What this task involves -
Quote every line of the material beneath this one.

Source data -
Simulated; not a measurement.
{"formula": "RbNbB2O6", "space_group": "Pmn2_1", "property": "elastic stiffness", "method": {"name": "r²SCAN, from the stresses under strains of about 1% with the atoms relaxed, at 0 K", "program": "dft", "known_error": "In our tests of r²SCAN on semiconductors and insulators without moments, the bulk modulus was typically 6% from the measured one (167 crystals), and the shear modulus 4%, mostly too high (57)."}, "notes": ["The constants are the independent ones, in Voigt's notation, with x along a and y in the plane of a and b.", "The first three moduli are a polycrystal's, as Hill's means of Reuss's and Voigt's bounds, and they give the sound speeds and the Debye temperature. The hydrostatic bulk modulus is a single crystal's, in the limit of zero pressure. The minimum conductivity is Cahill's estimate of what vibrations alone would carry in the same solid fully disordered, at high temperature, and isn't the crystal's.", "An elastically stable crystal can still have unstable vibrations.", "The remaining notes are on the crystal's structure and ground state.", "In a wide-gap oxide of Ti, V, Nb, Ta, Mo or W, the gap in r²SCAN is typically 0 to 15% below the measured edge of absorption, by our tests."], "caution": "Some of these results are doubtful; see the notes after them.", "values": {"bulk_modulus_GPa": 48.9, "shear_modulus_GPa": 26.8, "young_modulus_GPa": 67.9, "poisson_ratio": 0.27, "elastically_stable": true, "elastic_constants_GPa": {"C11": 141, "C12": 24.5, "C13": 23.7, "C22": 99.9, "C23": 27.3, "C33": 66.1, "C44": 13.9, "C55": 69.5, "C66": 9.1}, "density_g_per_cm3": 3.49, "hydrostatic_bulk_modulus_GPa": 47.0, "bulk_modulus_bounds_GPa": [47.0, 50.9], "shear_modulus_bounds_GPa": [19.5, 34.0], "universal_anisotropy_index": 3.8, "bulk_over_shear_modulus": 1.83, "young_moduli_along_x_y_z_GPa": [130, 87.0, 56.5], "linear_compressibilities_along_x_y_z_per_TPa": [4.17, 5.93, 11.2], "longitudinal_sound_speed_km_per_s": 4.92, "transverse_sound_speed_km_per_s": 2.77, "mean_sound_speed_km_per_s": 3.08, "debye_temperature_K": 380, "minimum_lattice_thermal_conductivity_W_per_m_K": 1.0}, "structure": {"cell": {"a": 7.482, "b": 3.971, "c": 9.471}, "sites": [["Rb", "2a", 0, 0.0467, 0], ["Nb", "2a", 0, 0.3229, 0.3962], ["B", "4b", 0.1652, 0.5172, 0.6837], ["O", "2a", 0, 0.5483, 0.7515], ["O", "2a", 0, 0.8714, 0.3972], ["O", "4b", 0.1811, 0.3862, 0.5525], ["O", "4b", 0.1906, 0.368, 0.2555]], "relaxed_in": "r²SCAN", "starting_structure": "a calculated one from the Materials Cloud three-dimensional crystals database, as copied in the data set Massive Atomic Diversity"}, "ground_state": {"method": "r²SCAN", "program": "dft", "energy_above_hull_meV_per_atom": 0, "magnetic_order": "none"}, "notes_on_the_results": {"notes": ["The crystal is so anisotropic that its polycrystal's shear modulus, and what follows from that, is only a rough guide."]}, "run_times": {"this_property": ["r²SCAN relaxation in a fixed cell for the elastic constants, 7 runs (20 atoms, 72 k-points): from 12 s (3 steps) to 38 s (8 steps) on 16 vCPUs (AMD EPYC), summing to 3.2 min."]}}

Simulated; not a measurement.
{"formula": "SrPdF5", "space_group": "C2/c", "property": "altermagnetism and spin splitting", "method": {"name": "r²SCAN", "program": "dft", "known_error": "Its classing of a given order agreed with a second analysis for all 137 antiferromagnets in our tests, and r²SCAN overstated the largest splitting by 40% in the one metal that we set against photoemission (Yang et al., arXiv:2405.12575)."}, "notes": ["These values belong to the calculated collinear order, which may well not be the real one, and another order would have others.", "A mean splitting is over a k-mesh with points where symmetry allows no splitting, which in our tests made it typically 5% too low, and can hide most of a small one.", "The remaining notes are on the crystal's structure and ground state.", "r²SCAN can choose the wrong magnetic order, or give one to a crystal that really has none."], "caution": "Some of these results are doubtful; see the notes after them.", "structure": {"cell": {"a": 9.561, "b": 6.575, "c": 8.405, "beta": 116.18}, "sites": [["Sr", "4e", 0, 0.4534, 0.25], ["Pd", "4a", 0, 0, 0], ["F", "4e", 0, 0.0707, 0.25], ["F", "8f", 0.0079, 0.2987, 0.9771], ["F", "8f", 0.2248, 0.0136, 0.6141]], "relaxed_in": "r²SCAN", "starting_structure": "a calculated one from the Alexandria database"}, "values": {"is_altermagnet": true, "largest_spin_moment_within_a_sphere_μB": 0.49, "wave_type": "d", "mean_splitting_in_the_top_1_eV_of_filled_states_eV": 0.005, "mean_splitting_in_the_bottom_1_eV_of_empty_states_eV": 0.002, "largest_splitting_in_those_filled_states_eV": 0.02, "is_clearly_below_other_sorts_of_order": false, "best_other_order_less_best_altermagnet_meV_per_magnetic_atom": -0.1}, "ground_state": {"method": "r²SCAN", "program": "dft", "energy_above_hull_meV_per_atom": 27, "magnetic_order": "antiferromagnetic"}, "notes_on_the_results": {"notes": ["In the calculated order, spins are opposed in all of the Pd–Pd pairs at 4.20 Å and in half at 5.80 Å. The real crystal's pattern can be another.", "It is an altermagnet, of d-wave type. No translation or inversion takes one spin's atoms to the other's, but a twofold rotation does. So the two spins' bands are split, with a sign that changes across two surfaces through Γ. Of the orders that were searched, the best that isn't an altermagnet lies within 0.5 meV per Pd of it, which is too close to rank. That compares the best order of each sort on the structure and k-points of the search's rougher runs, and so leaves out what each gains by relaxing. An order that alternates from cell to cell is no altermagnet. For each of the 5 distinct ways to double the cell, the one that is most like this order was also run, with no atom moved from this order's own relaxed structure. The lowest of those, which alternates across the (110) planes, lies within 0.5 meV per Pd of it, which is too close to rank. The energy that is given for the best other order counts the lowest of the doubled cells too.", "The splittings leave out spin–orbit coupling, and are between each band and the same band of the other spin at its k-point. The largest splitting found in the top 1 eV of the filled states is 0.020 eV, between −1.01 and −0.99 eV from the valence top, at a point near k = (0.43, 0.43, −0.2). Bands are paired in order of energy, which understates a splitting where they cross. Here k is in the reciprocal axes of the conventional cell.", "The remaining notes are on the crystal's structure and ground state.", "Without a U, the gap in r²SCAN of a compound with moments on an open d shell can be several times too narrow."]}, "run_times": {"this_property": ["r²SCAN single point, 6 runs (spin-polarised): from 13 s (14 atoms, 96 k-points) to 29 s (28 atoms, 48 k-points) on 16 vCPUs (AMD EPYC), summing to 2.1 min."]}}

Task result -
Simulated; not a measurement.
{"formula": "RbNbB2O6", "space_group": "Pmn2_1", "property": "elastic stiffness", "method": {"name": "r²SCAN, from the stresses under strains of about 1% with the atoms relaxed, at 0 K", "program": "dft", "known_error": "In our tests of r²SCAN on semiconductors and insulators without moments, the bulk modulus was typically 6% from the measured one (167 crystals), and the shear modulus 4%, mostly too high (57)."}, "notes": ["The constants are the independent ones, in Voigt's notation, with x along a and y in the plane of a and b.", "The first three moduli are a polycrystal's, as Hill's means of Reuss's and Voigt's bounds, and they give the sound speeds and the Debye temperature. The hydrostatic bulk modulus is a single crystal's, in the limit of zero pressure. The minimum conductivity is Cahill's estimate of what vibrations alone would carry in the same solid fully disordered, at high temperature, and isn't the crystal's.", "An elastically stable crystal can still have unstable vibrations.", "The remaining notes are on the crystal's structure and ground state.", "In a wide-gap oxide of Ti, V, Nb, Ta, Mo or W, the gap in r²SCAN is typically 0 to 15% below the measured edge of absorption, by our tests."], "caution": "Some of these results are doubtful; see the notes after them.", "values": {"bulk_modulus_GPa": 48.9, "shear_modulus_GPa": 26.8, "young_modulus_GPa": 67.9, "poisson_ratio": 0.27, "elastically_stable": true, "elastic_constants_GPa": {"C11": 141, "C12": 24.5, "C13": 23.7, "C22": 99.9, "C23": 27.3, "C33": 66.1, "C44": 13.9, "C55": 69.5, "C66": 9.1}, "density_g_per_cm3": 3.49, "hydrostatic_bulk_modulus_GPa": 47.0, "bulk_modulus_bounds_GPa": [47.0, 50.9], "shear_modulus_bounds_GPa": [19.5, 34.0], "universal_anisotropy_index": 3.8, "bulk_over_shear_modulus": 1.83, "young_moduli_along_x_y_z_GPa": [130, 87.0, 56.5], "linear_compressibilities_along_x_y_z_per_TPa": [4.17, 5.93, 11.2], "longitudinal_sound_speed_km_per_s": 4.92, "transverse_sound_speed_km_per_s": 2.77, "mean_sound_speed_km_per_s": 3.08, "debye_temperature_K": 380, "minimum_lattice_thermal_conductivity_W_per_m_K": 1.0}, "structure": {"cell": {"a": 7.482, "b": 3.971, "c": 9.471}, "sites": [["Rb", "2a", 0, 0.0467, 0], ["Nb", "2a", 0, 0.3229, 0.3962], ["B", "4b", 0.1652, 0.5172, 0.6837], ["O", "2a", 0, 0.5483, 0.7515], ["O", "2a", 0, 0.8714, 0.3972], ["O", "4b", 0.1811, 0.3862, 0.5525], ["O", "4b", 0.1906, 0.368, 0.2555]], "relaxed_in": "r²SCAN", "starting_structure": "a calculated one from the Materials Cloud three-dimensional crystals database, as copied in the data set Massive Atomic Diversity"}, "ground_state": {"method": "r²SCAN", "program": "dft", "energy_above_hull_meV_per_atom": 0, "magnetic_order": "none"}, "notes_on_the_results": {"notes": ["The crystal is so anisotropic that its polycrystal's shear modulus, and what follows from that, is only a rough guide."]}, "run_times": {"this_property": ["r²SCAN relaxation in a fixed cell for the elastic constants, 7 runs (20 atoms, 72 k-points): from 12 s (3 steps) to 38 s (8 steps) on 16 vCPUs (AMD EPYC), summing to 3.2 min."]}}

Simulated; not a measurement.
{"formula": "SrPdF5", "space_group": "C2/c", "property": "altermagnetism and spin splitting", "method": {"name": "r²SCAN", "program": "dft", "known_error": "Its classing of a given order agreed with a second analysis for all 137 antiferromagnets in our tests, and r²SCAN overstated the largest splitting by 40% in the one metal that we set against photoemission (Yang et al., arXiv:2405.12575)."}, "notes": ["These values belong to the calculated collinear order, which may well not be the real one, and another order would have others.", "A mean splitting is over a k-mesh with points where symmetry allows no splitting, which in our tests made it typically 5% too low, and can hide most of a small one.", "The remaining notes are on the crystal's structure and ground state.", "r²SCAN can choose the wrong magnetic order, or give one to a crystal that really has none."], "caution": "Some of these results are doubtful; see the notes after them.", "structure": {"cell": {"a": 9.561, "b": 6.575, "c": 8.405, "beta": 116.18}, "sites": [["Sr", "4e", 0, 0.4534, 0.25], ["Pd", "4a", 0, 0, 0], ["F", "4e", 0, 0.0707, 0.25], ["F", "8f", 0.0079, 0.2987, 0.9771], ["F", "8f", 0.2248, 0.0136, 0.6141]], "relaxed_in": "r²SCAN", "starting_structure": "a calculated one from the Alexandria database"}, "values": {"is_altermagnet": true, "largest_spin_moment_within_a_sphere_μB": 0.49, "wave_type": "d", "mean_splitting_in_the_top_1_eV_of_filled_states_eV": 0.005, "mean_splitting_in_the_bottom_1_eV_of_empty_states_eV": 0.002, "largest_splitting_in_those_filled_states_eV": 0.02, "is_clearly_below_other_sorts_of_order": false, "best_other_order_less_best_altermagnet_meV_per_magnetic_atom": -0.1}, "ground_state": {"method": "r²SCAN", "program": "dft", "energy_above_hull_meV_per_atom": 27, "magnetic_order": "antiferromagnetic"}, "notes_on_the_results": {"notes": ["In the calculated order, spins are opposed in all of the Pd–Pd pairs at 4.20 Å and in half at 5.80 Å. The real crystal's pattern can be another.", "It is an altermagnet, of d-wave type. No translation or inversion takes one spin's atoms to the other's, but a twofold rotation does. So the two spins' bands are split, with a sign that changes across two surfaces through Γ. Of the orders that were searched, the best that isn't an altermagnet lies within 0.5 meV per Pd of it, which is too close to rank. That compares the best order of each sort on the structure and k-points of the search's rougher runs, and so leaves out what each gains by relaxing. An order that alternates from cell to cell is no altermagnet. For each of the 5 distinct ways to double the cell, the one that is most like this order was also run, with no atom moved from this order's own relaxed structure. The lowest of those, which alternates across the (110) planes, lies within 0.5 meV per Pd of it, which is too close to rank. The energy that is given for the best other order counts the lowest of the doubled cells too.", "The splittings leave out spin–orbit coupling, and are between each band and the same band of the other spin at its k-point. The largest splitting found in the top 1 eV of the filled states is 0.020 eV, between −1.01 and −0.99 eV from the valence top, at a point near k = (0.43, 0.43, −0.2). Bands are paired in order of energy, which understates a splitting where they cross. Here k is in the reciprocal axes of the conventional cell.", "The remaining notes are on the crystal's structure and ground state.", "Without a U, the gap in r²SCAN of a compound with moments on an open d shell can be several times too narrow."]}, "run_times": {"this_property": ["r²SCAN single point, 6 runs (spin-polarised): from 13 s (14 atoms, 96 k-points) to 29 s (28 atoms, 48 k-points) on 16 vCPUs (AMD EPYC), summing to 2.1 min."]}}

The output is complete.